West Tisbury voters will be asked next year whether they want to spend a significant sum on the town’s local dropoff for garbage and recycling, or close the facility after upgrades are completed at the regional refuse district in Edgartown.

Board of health member Erik Lowe made the suggestion to close the dropoff, telling selectmen at their Wednesday meeting that it needs $110,000 in repairs to a retaining wall and faces other costly work to meet state environmental standards.

“We’ve invested, as a member of the refuse district, in a facility that can handle, more effectively, the people’s trash,” Mr. Lowe told the board. “Why keep the local dropoff operating when it’s just another thing we’ll have to maintain in the future?”

Town health agent Omar Johnson added that an injury was reported at the dropoff this summer.

“An individual stepped into one of the gaps between the wall and a trash receptacle,” Mr. Johnson said.

Selectmen gave tepid responses to Mr. Lowe’s proposal.

“The biggest question’s probably going to be, what’s going to happen to the Dumptique?” asked board chairman Skipper Manter, referring to the popular free shop located at the dropoff and run by volunteers.

“I think that the town should move the gate back beyond the Dumptique and give them some kind of lease and let them operate,” Mr. Lowe responded.

Selectmen Kent Healy and Cynthia Mitchell, both cool to the idea of shuttering the dropoff, backed Mr. Manter’s suggestion to let voters choose the future of their local facility.

“People have an attachment to it,” Mrs. Mitchell said.

Town administrator Jen Rand said she would work with the board of health to craft a warrant item that would present a clear choice to voters by specifying the dollar amount of capital needed to make the local dropoff safe and compliant with environmental rules.

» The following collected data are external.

First-principles data

- RuB4 (Pnnm), uniaxially strained by -2.4% along [100]: PET-OMAD-S (machine-learned potential) energy relative to the unstrained cell 3.866 meV/atom, uniaxial stress, positive in tension -5.926 GPa
- ordered Cd0.75Zn0.25S0.75Se0.25 (Pm), uniaxially strained by +1.5% along [010]: PET-MAD-S 1.6 (machine-learned potential) energy relative to the unstrained cell 0.912 meV/atom, uniaxial stress, positive in tension 0.789 GPa
- GaAlNAs (P3m1), -2% biaxial strain in the (0001) plane: PET-OMAD-S (machine-learned potential) energy relative to the unstrained cell 6.283 meV/atom, mean in-plane stress, positive in tension -3.375 GPa
- Bi2TiWO8 (C2), +2.4% uniaxial deformation along [010], cell otherwise fixed: PET-OMat-S+D3(BJ) (machine-learned potential) energy relative to the unstrained cell 4.073 meV/atom, uniaxial stress, positive in tension 4.048 GPa
- ordered HgS0.6Se0.2Te0.2 (R3m), biaxially strained by -4.5% in the (0001) plane: PBE+D3 energy relative to the unstrained cell 26.20 meV/atom, mean in-plane stress, positive in tension -3.242 GPa
- NaAuTe (P6_3/mmc), uniaxially strained by -1% along [0001]: DFT-PBE energy relative to the unstrained cell 0.293 meV/atom, uniaxial stress, positive in tension -0.239 GPa
- Pt2AuAg (P2/m), biaxially strained by +1.5% in the (001) plane: EAM (force field) energy relative to the unstrained cell 5.364 meV/atom, mean in-plane stress, positive in tension 3.535 GPa
- ferroelectric LiTaO3, biaxially strained by -1.2% in the (0001) plane: DFT-PBE energy relative to the unstrained cell 2.575 meV/atom, mean in-plane stress, positive in tension -2.867 GPa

First-principles data

LiO3Ta (R3c, no. 161), 12 GPa
functional: GGA-PBEsol
volume per atom: 9.7 Å³/atom
measured: LiO3Ta (R3c) at ambient pressure: volume 10.57 Å³/atom (293 K, diffraction)

MgN2Si (P3m1, no. 156)
functional: vdW-DF-C09
volume per atom: 11.1 Å³/atom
{"formula": "yttrium nickelate", "sg": "P6₃cm", "xc": "r²SCAN+U", "density of states at the Fermi energy [per eV per atom]": 0.042}
{"formula": "In₃Sc₂", "sg": "Fdd2", "xc": "r²SCAN", "density of states at the Fermi energy [per eV per atom]": 0.68}
{"formula": "Ge₁₃PPtSi₁₇", "sg": "P1", "xc": "r²SCAN", "density of states at the Fermi energy [per eV per atom]": 0.15}
{"formula": "Ba₂InPd₄Zn₃", "sg": "P4̄m2", "xc": "r²SCAN", "density of states at the Fermi energy [per eV per atom]": 0.46}
{"formula": "Fe₂NbV", "sg": "P4/mmm", "xc": "r²SCAN", "density of states at the Fermi energy [per eV per atom]": 0.74}
{"formula": "FePt₁₄Rh", "sg": "Amm2", "xc": "r²SCAN", "density of states at the Fermi energy [per eV per atom]": 1.22}
{"formula": "CuMoNb₂", "sg": "P4/mmm", "xc": "r²SCAN", "density of states at the Fermi energy [per eV per atom]": 0.90}
{"formula": "H-phase CSTi₂", "xc": "r²SCAN", "density of states at the Fermi energy [per eV per atom]": 0.24}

Computed values

GaIr2Mg4Si in P-6m2, #187; r2SCAN; computed energy gap including spin-orbit interaction 0.00 eV
CoPd2Pt5 in I4/mmm; r2SCAN; computed energy gap including spin-orbit interaction 0.00 eV
Cu3RhLa2Sb4 in P-4m2, #115; HSE06; computed energy gap including spin-orbit interaction 0.00 eV
SnY4Se2S in Imma, #74; r2SCAN+rVV10; computed energy gap including spin-orbit interaction 0.00 eV
Nb2CBi2 in R-3m, #166; HSE06; computed energy gap including spin-orbit interaction 0.00 eV
Al2CuPt2FeTi2 in P-4m2, #115; r2SCAN; computed energy gap including spin-orbit interaction 0.00 eV
Hg2La3 in I4/mmm, #139; r2SCAN; computed energy gap including spin-orbit interaction 0.00 eV
Zn9Ir2La in I41/amd, #141; r2SCAN; computed energy gap including spin-orbit interaction 0.00 eV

First-principles data

formula  space group  method  low-frequency dielectric constant
ordered W0.5Mo0.5O3  P-1, triclinic  r2SCAN+U  100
Within PBE, Pd (-3% biaxial strain in the (110) plane) is found to have a theoretical bandgap of 0.00 eV. When unstrained Pd (Fm-3m) is measured, the band gap is 0 eV (a metal, no gap). GePt4Si3 (No. 160) was studied in TPSS, where its theoretical bandgap equals 0.00 eV. TaNbAsP (Imm2) (+1% biaxial strain in the (100) plane, other dimensions held) was studied in PBE, where its theoretical bandgap equals 0.00 eV. BrCrS (No. 59) (spins ferromagnetic) was studied in PBEsol, where its theoretical bandgap equals 0.21 eV. Measurements on BrCrS (FeOCl type, Pmmn) find a band gap of 1.5 eV (electronic gap, approximate). anhydrite (CaO4S) (No. 63) (-2.4% biaxial strain in the (001) plane) was studied in HSE06@PBE, where its theoretical bandgap equals 8.30 eV. FeO2SSb (No. 25) was studied in rev-vdW-DF2, where its theoretical bandgap equals 0.00 eV. Pt2AuSn (Fm-3m) was studied in r²SCAN, where its theoretical bandgap equals 0.00 eV. Within r2SCAN+rVV10, C5Ge3Si4Sn4 (No. 156) (at 6 GPa) is found to have a theoretical bandgap of 0.00 eV. Within LDA, GeNiPtSi (No. 31) (on the lattice of PtPdGeSi) is found to have a theoretical bandgap of 0.00 eV. Ag2O2Pb (No. 15) (-3% uniaxial strain along [100], other dimensions held) was studied in WC, where its theoretical bandgap equals 0.86 eV. NaSn3 (No. 221) (-2.4% uniaxial strain along [001]) was studied in PBE, where its theoretical bandgap equals 0.00 eV. N7Sc4Y3 (No. 12) was studied in r²SCAN, where its theoretical bandgap equals 0.45 eV. C5Si4Sn (No. 156) was studied in PBE, where its theoretical bandgap equals 1.01 eV. Within PBE, PdTiZn2 (No. 225) is found to have a theoretical bandgap of 0.00 eV. Within optB88-vdW, cuprite Cu2O is found to have a theoretical bandgap of 0.51 eV. In the lab, it shows a band gap of 2.17 eV (cubic, 298 K). Within GFN1-xTB (tight binding), GeSi7 (No. 160) is found to have a theoretical bandgap of 0.31 eV.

DFT results

- LaTaGe (space group P4/nmm), (100) surface, 8.1 Å film: optB88-vdW (remark: doubtful: it includes the strain energy of another functional's geometry) γ_surf 1.62 J/m2
- Rb₂NaMnF₆ (space group I4/mmm, No. 139), (100) face, 11.7 Å film: PET-OMat-S (machine-learned potential) γ_surf 0.36 J/m2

“We’re either going to invest in this, or we’re not going to invest in it, but if we’re keeping it we’re going to invest in it,” Ms. Rand said. “We’re not going to part-do this fix.”

Mr. Lowe agreed. “Let’s bring it to the town and see what people’s consensus is,” he said.

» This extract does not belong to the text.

DFT results

HSE06 predicts that rhombohedral Sn₃Ge₁₂Si [R3m, #160] ((0001) plane strained biaxially by -0.8%) has a computed band-gap energy of 0.00 eV. PBEsol predicts that tetragonal WRh₄Al₃ [I4/mmm, #139] has an average volume per atom of 13.8 Å³/atom. SCAN predicts that orthorhombic HfBi₂Sb [Cmc2₁, #36] (remark: doubtful: it includes the strain energy of another functional's geometry) has an E_f of -0.13 eV per atom. r2SCAN gives tetragonal V₂PdAu [P4/mmm, #123] an E_f of -0.09 eV per atom. rVV10 predicts that monoclinic C₁₈H₁₀Cl₂N₂O₄ [P2₁/c, #14] (at 6 GPa) (remark: without LO-TO splitting) has a highest-frequency Γ mode without LO–TO splitting of 3230 cm^-1. sX-LDA predicts that Cd3Be5S4Se4 [P3m1] (at 4 GPa) has a computed band-gap energy of 1.27 eV. rVV10 predicts that monoclinic C₂H₆Mg [P2₁/c, #14] has an average volume per atom of 8.9 Å³/atom. r2SCAN+rVV10 predicts that 6R-TaSe₂ ((0001) plane strained biaxially by +0.5%) has a N(E) within ~0.2 eV of EF of 0.605 states/eV per atom, an E(ε) − E(0) of 0.695 meV/atom and an average in-plane stress (tensile positive) of 0.981 GPa. LDA gives tetragonal ZrAu₄ [I4/m, #87] ((001) plane strained biaxially by +2%) a N(E) within ~0.2 eV of EF of 0.361 states/eV per atom. HSE06+D3(BJ) gives triclinic C₂₀H₂₀S₂ [P1̄, #2] (remark: without LO-TO splitting) a highest-frequency Γ mode without LO–TO splitting of 3209 cm^-1. HSE06 gives monoclinic Hf₂PtGe [P2₁/m, #11] ((001) plane strained biaxially by +1.5%) a N(E) within ~0.2 eV of EF of 0.460 states/eV per atom, an E(ε) − E(0) of 6.696 meV/atom and an average in-plane stress (tensile positive) of 3.561 GPa. r2SCAN gives orthorhombic Cs₂Ag₂ZrSe₄ [C222, #21] a mh* (harmonic average over directions) of 0.810 m0. r2SCAN+D3(BJ) gives monoclinic C₄O₂Se₄ [P2₁/c, #14] a computed band-gap energy of 2.63 eV. HSE06 predicts that tetragonal MoCo₄Al₅ [P4/mmm, #123] has a computed band-gap energy of 0.00 eV. HSE06@PBE gives monoclinic Sb₂STe₂ [Cm, #8] a computed minimum direct band gap of 0.817 eV. GW (G0W0@HSE06) predicts that trigonal CaAg₂S₂ [P3̄m1, #164] (at 20 GPa) has a computed minimum direct band gap of 2.367 eV and a 50th-percentile optical transition energy of 6.921 eV.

Also Wednesday, selectmen approved a weekly indoor produce market at Howes House in January and February, run by Island Grown Initiative as an extension of its seasonal outdoor mobile market.

“A lot of our elder customers have said they would like to be inside,” said Olivia Rabbitt of Island Grown.

The senior center’s central West Tisbury location, adjacent to the library, makes it a convenient stop for up-Island residents, who also can sign up there for food assistance, Ms. Rabbitt said.

Mr. Manter asked if there would be traffic problems caused by the weekly market. Island Grown’s Sophie Abrams Mazza said the mobile market, which sells produce and eggs from Island farms at below-retail prices, generally attracts 15 to 26 people an hour.

“We’ll have to monitor it,” Mr. Manter said.

The produce market will set up in the Howes House community room Thursdays from 3:30 to 4:30 p.m. in January and February.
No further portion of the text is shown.